## Description of the task:
Return all lines of the records that contain the word "antisite".

## Entries provided:
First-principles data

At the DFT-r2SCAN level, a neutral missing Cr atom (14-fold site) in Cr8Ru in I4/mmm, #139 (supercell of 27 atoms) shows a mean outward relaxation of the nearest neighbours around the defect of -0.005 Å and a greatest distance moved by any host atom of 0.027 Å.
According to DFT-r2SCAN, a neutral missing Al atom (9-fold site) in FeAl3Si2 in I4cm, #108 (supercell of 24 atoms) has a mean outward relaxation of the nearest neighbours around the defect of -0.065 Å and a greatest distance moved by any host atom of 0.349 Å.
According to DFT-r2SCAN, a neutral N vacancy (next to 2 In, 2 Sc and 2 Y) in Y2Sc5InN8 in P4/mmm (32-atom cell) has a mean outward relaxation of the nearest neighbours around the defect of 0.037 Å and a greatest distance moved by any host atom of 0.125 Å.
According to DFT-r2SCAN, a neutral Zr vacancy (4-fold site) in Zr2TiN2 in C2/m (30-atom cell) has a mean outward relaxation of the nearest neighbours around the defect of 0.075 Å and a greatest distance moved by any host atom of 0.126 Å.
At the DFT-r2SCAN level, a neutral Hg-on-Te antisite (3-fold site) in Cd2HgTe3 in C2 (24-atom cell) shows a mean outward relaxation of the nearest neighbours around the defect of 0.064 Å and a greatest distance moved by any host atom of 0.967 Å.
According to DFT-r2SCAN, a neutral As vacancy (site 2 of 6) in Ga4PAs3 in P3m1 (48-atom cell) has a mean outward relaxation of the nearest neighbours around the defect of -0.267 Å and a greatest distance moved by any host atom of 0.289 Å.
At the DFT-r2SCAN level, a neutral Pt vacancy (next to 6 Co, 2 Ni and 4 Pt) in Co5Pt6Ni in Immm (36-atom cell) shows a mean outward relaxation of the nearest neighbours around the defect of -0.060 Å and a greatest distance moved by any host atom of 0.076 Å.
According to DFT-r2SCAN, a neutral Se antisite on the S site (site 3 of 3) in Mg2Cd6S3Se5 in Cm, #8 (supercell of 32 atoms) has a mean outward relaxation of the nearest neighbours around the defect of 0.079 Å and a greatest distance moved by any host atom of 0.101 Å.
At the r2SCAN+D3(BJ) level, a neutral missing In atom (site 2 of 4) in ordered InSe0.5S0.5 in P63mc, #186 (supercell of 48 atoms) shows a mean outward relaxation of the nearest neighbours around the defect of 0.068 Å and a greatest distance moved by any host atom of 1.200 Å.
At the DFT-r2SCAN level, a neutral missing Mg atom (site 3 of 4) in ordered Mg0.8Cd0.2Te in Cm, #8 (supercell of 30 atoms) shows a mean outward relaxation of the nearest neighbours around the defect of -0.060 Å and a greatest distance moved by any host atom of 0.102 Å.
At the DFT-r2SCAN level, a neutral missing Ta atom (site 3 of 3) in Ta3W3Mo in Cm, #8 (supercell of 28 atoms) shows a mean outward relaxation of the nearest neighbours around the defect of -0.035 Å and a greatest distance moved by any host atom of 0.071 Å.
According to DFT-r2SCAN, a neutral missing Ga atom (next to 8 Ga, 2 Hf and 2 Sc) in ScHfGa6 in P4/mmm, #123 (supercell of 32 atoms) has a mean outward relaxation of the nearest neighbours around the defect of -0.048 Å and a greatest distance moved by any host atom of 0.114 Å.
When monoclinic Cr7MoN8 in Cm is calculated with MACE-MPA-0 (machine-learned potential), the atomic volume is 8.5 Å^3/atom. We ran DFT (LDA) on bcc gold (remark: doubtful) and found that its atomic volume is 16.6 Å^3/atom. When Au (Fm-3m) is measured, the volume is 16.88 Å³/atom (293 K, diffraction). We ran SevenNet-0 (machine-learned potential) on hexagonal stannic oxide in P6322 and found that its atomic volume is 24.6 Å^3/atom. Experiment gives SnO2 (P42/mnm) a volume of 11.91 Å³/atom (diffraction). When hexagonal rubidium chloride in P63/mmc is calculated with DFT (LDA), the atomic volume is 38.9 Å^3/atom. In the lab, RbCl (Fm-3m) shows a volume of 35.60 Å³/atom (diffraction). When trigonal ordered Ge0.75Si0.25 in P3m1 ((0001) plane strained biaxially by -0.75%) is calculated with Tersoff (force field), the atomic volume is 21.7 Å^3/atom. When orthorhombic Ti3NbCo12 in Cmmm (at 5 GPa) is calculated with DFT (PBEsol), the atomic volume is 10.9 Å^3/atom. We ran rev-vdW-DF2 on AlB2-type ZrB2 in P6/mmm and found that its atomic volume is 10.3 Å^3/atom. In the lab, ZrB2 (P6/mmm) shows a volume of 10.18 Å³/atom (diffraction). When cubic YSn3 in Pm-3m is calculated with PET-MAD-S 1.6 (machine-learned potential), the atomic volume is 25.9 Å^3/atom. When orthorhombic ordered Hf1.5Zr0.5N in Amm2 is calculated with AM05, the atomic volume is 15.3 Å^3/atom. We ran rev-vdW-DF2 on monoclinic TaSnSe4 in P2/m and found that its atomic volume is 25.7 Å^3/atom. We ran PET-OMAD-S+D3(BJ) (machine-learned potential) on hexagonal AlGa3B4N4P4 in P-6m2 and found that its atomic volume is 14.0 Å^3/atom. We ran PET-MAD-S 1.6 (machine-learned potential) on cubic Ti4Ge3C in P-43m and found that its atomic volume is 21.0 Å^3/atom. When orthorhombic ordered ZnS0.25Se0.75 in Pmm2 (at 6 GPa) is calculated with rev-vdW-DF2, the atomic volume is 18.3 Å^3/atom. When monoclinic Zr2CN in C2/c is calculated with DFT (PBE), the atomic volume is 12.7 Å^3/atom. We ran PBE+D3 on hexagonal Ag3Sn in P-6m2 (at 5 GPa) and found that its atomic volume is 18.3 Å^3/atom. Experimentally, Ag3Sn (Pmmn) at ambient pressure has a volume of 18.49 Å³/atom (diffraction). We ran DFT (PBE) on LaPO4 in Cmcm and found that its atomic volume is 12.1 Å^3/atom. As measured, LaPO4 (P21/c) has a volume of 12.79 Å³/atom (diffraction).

## Answer box:
At the DFT-r2SCAN level, a neutral Hg-on-Te antisite (3-fold site) in Cd2HgTe3 in C2 (24-atom cell) shows a mean outward relaxation of the nearest neighbours around the defect of 0.064 Å and a greatest distance moved by any host atom of 0.967 Å.
According to DFT-r2SCAN, a neutral Se antisite on the S site (site 3 of 3) in Mg2Cd6S3Se5 in Cm, #8 (supercell of 32 atoms) has a mean outward relaxation of the nearest neighbours around the defect of 0.079 Å and a greatest distance moved by any host atom of 0.101 Å.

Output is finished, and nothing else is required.